Missing Maui pilot identified

WAILUKU, Maui — The Coast Guard has identified Maui pastry chef Jose Krall as the pilot of a small plane that went missing over the weekend.

Krall, owner of the popular Maui Bake Shop & Deli, is believed to have been the only person aboard the Cessna 172 that disappeared Saturday.

His wife, Claire Fujii-Krall, told the Maui News that her husband was talking to the air tower when he went off the radar and they lost sight of him. A debris field was spotted about 2 miles north of Maui.

The Federal Aviation Administration said the airplane had departed from Kahului Airport en route to Molokai when it disappeared. Fujii-Krall said her husband was trying to turn around and return to Maui.

“The conditions were really bad. The haze was too dense,” she said. “He wanted to turn around.”

Krall was born in Nimes, France, south of Paris. He was trained as both a baker and a pastry chef and has worked from Switzerland to Belgium. He arrived in the U.S. at age 19 and has been in the kitchens of some of the top names in pastry. His shop on Maui has been in business for nearly 23 years.

Residents reject sewage plan as too expensive

HILO — Residents of two Kapoho subdivisions on the Big Island have rejected a centralized sewage plan as too expensive.

The Hawaii Tribune-Herald reports that Dora Beck, acting director of Hawaii County’s Environmental Management, says once residents heard the cost they weren’t much interested. The cost ranged from $2.85 million to nearly $8 million.

Many homes in Kapoho Beach Lots and Kapoho Vacationland Estates remain on cesspools despite being adjacent to the Wai Opae tide pools and Champagne Pond. Concern over pollution of swimming areas goes at least back to the 1980s when sewage was found seeping from porous lava tubes.

New cesspools have since been banned, and the Department of Health tests water in the swimming areas almost on a weekly basis.

Oahu marathon looks for largest field since ‘97

HONOLULU — Organizers are expecting the largest field in 15 years for Sunday’s Honolulu Marathon.

Nearly 30,000 participants have already registered for the race, and that figure is expected to top 31,000 with late registration.

This is on track to be the biggest race field since 1997, when there were more than 33,000 competitors.
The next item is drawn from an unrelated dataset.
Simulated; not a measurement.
{"series": "Adsorption of Mo(CO)6 on bare oxides, beyond DFT", "what_changes": "the oxide", "about": "These values are gathered from the members' own records, and the series may have further members that aren't given here. A pair of members is compared in the methods that have both. The methods disagree on it if two put it in opposite orders, each by more than any stated margin, and it's otherwise too close to tell if one is within that margin. Signs are counted likewise. A percentage is null where the mean size is within the margin. Agreement between methods doesn't show that they're right.", "quantities": [{"quantity": "adsorption energy, in eV", "methods_and_checks": ["Plane-wave PAW DFT, with one adsorbate in a periodic slab's cell. A learned potential proposed the poses, r²SCAN+rVV10 relaxed the best, and the other functionals took its lowest structure, which they relaxed again on metals and left as it was elsewhere, so another form may be lower in them. Each value is for the lowest structure found in which the adsorbate stays whole, counted from the clean slab and the free adsorbate, and is negative for binding. A member that reacted in every start has no such value, and is missing. Reactions weren't searched for and no barrier was calculated, so a member with no remark on a lower product may be only metastable too. Members can also differ in their cell, as each one's coverage shows, and unlike surfaces in their slab's thickness and in how fully they're ended. The methods beyond DFT are single points on r²SCAN+rVV10's structures. The RPA takes the whole slab and PBEsol's orbitals, and rSE adds renormalised single excitations. A CCSD(T)-corrected value is RPA+rSE's on the slab, or failing that r²SCAN+rVV10's, plus CCSD(T)'s difference from it on a capped cluster."], "members": [{"member": "bare anatase TiO₂(101)", "note": "0.9 per nm²; O bonded to the surface's Ti at 2.58 Å; in r²SCAN+rVV10 its class is unchecked against measurements; in RPA+rSE its class is unchecked against measurements", "RPA+rSE": -0.94, "RPA": -0.69, "r²SCAN+rVV10": -0.88, "rev-vdW-DF2": -0.6, "RPBE-D3": -0.55, "HSE06-D3": -0.96, "ωB97M-V": -0.91}, {"member": "bare monoclinic ZrO₂(-111)", "note": "0.8 per nm²; O bonded to the surface's Zr at 2.20 Å; in r²SCAN+rVV10 its class is unchecked against measurements; in RPA+rSE its class is unchecked against measurements", "RPA+rSE": -1.24, "RPA": -0.92, "r²SCAN+rVV10": -1.41, "rev-vdW-DF2": -0.99, "RPBE-D3": -0.55, "HSE06-D3": -1.56, "ωB97M-V": -1.27}, {"member": "bare monoclinic HfO₂(-111)", "note": "0.8 per nm²; O bonded to the surface's Hf at 2.19 Å; in r²SCAN+rVV10 its class is unchecked against measurements; in RPA+rSE its class is unchecked against measurements", "RPA+rSE": -1.33, "RPA": -1.03, "r²SCAN+rVV10": -1.53, "rev-vdW-DF2": -1.05, "RPBE-D3": -0.64, "HSE06-D3": -1.61, "ωB97M-V": -1.34}], "agreement": {"margin": 0.05, "all methods": {"on_each_member's_sign": {"agree": 3, "disagree": 0}, "on_each_pair's_order": {"agree": 1, "disagree": 0, "too_close_to_tell": 2}}, "RPA against RPA+rSE": {"on_each_member's_sign": {"agree": 3, "disagree": 0}, "on_each_pair's_order": {"agree": 3, "disagree": 0}, "mean_difference": 0.29, "mean_absolute_difference_as_percent_of_the_mean_size": 24.8, "mean_absolute_difference_in_changes_between_members_as_percent_of_their_mean_size": 17.9}, "r²SCAN+rVV10 against RPA+rSE": {"on_each_member's_sign": {"agree": 3, "disagree": 0}, "on_each_pair's_order": {"agree": 3, "disagree": 0}, "mean_difference": -0.103, "mean_absolute_difference_as_percent_of_the_mean_size": 12.3, "mean_absolute_difference_in_changes_between_members_as_percent_of_their_mean_size": 66.7}, "rev-vdW-DF2 against RPA+rSE": {"on_each_member's_sign": {"agree": 3, "disagree": 0}, "on_each_pair's_order": {"agree": 3, "disagree": 0}, "mean_difference": 0.29, "mean_absolute_difference_as_percent_of_the_mean_size": 24.8, "mean_absolute_difference_in_changes_between_members_as_percent_of_their_mean_size": 23.1}, "RPBE-D3 against RPA+rSE": {"on_each_member's_sign": {"agree": 3, "disagree": 0}, "on_each_pair's_order": {"agree": 2, "disagree": 0, "too_close_to_tell": 1}, "mean_difference": 0.59, "mean_absolute_difference_as_percent_of_the_mean_size": 50.4, "mean_absolute_difference_in_changes_between_members_as_percent_of_their_mean_size": 76.9}, "HSE06-D3 against RPA+rSE": {"on_each_member's_sign": {"agree": 3, "disagree": 0}, "on_each_pair's_order": {"agree": 2, "disagree": 0, "too_close_to_tell": 1}, "mean_difference": -0.207, "mean_absolute_difference_as_percent_of_the_mean_size": 17.7, "mean_absolute_difference_in_changes_between_members_as_percent_of_their_mean_size": 76.9}, "ωB97M-V against RPA+rSE": {"on_each_member's_sign": {"agree": 3, "disagree": 0}, "on_each_pair's_order": {"agree": 3, "disagree": 0}, "mean_difference": -0.00333, "mean_absolute_difference_as_percent_of_the_mean_size": 2.0, "mean_absolute_difference_in_changes_between_members_as_percent_of_their_mean_size": 15.4}}}]}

Last year, more than 22,000 racers took part.

Honolulu Marathon Association President Jim Barahal attributes the increase to a number of factors, including this being the 40th running of the race. Organizers also offered a $1-a-mile entry fee for Hawaii residents early this year that drew more than 10,000 people.

Barahal also cites the strength of the yen and increased promotion. The race traditionally draws a large contingent of runners from Japan.

Airline offers service to Taiwan

HONOLULU — Hawaiian Airlines plans to begin offering service to Taiwan next summer.

The airline says it will launch service three days a week between the capital city of Taipei and Honolulu.

Mark Dunkerley, Hawaiian Airlines’ president and chief executive, says the new service will be a convenient way for many in Hawaii to connect with family and create new business relationships, or just visit Taiwan.

Beginning next July, Hawaiian will become the only airline offering nonstop service between Taiwan and Honolulu. It plans on using its new 294-seat Airbus aircraft.

The airline’s announcement comes soon after the United States said it would include Taiwan in the Visa Waiver Program. The program permits visa-free travel to the U.S. for eligible travelers visiting for 90 days or fewer for business or tourism.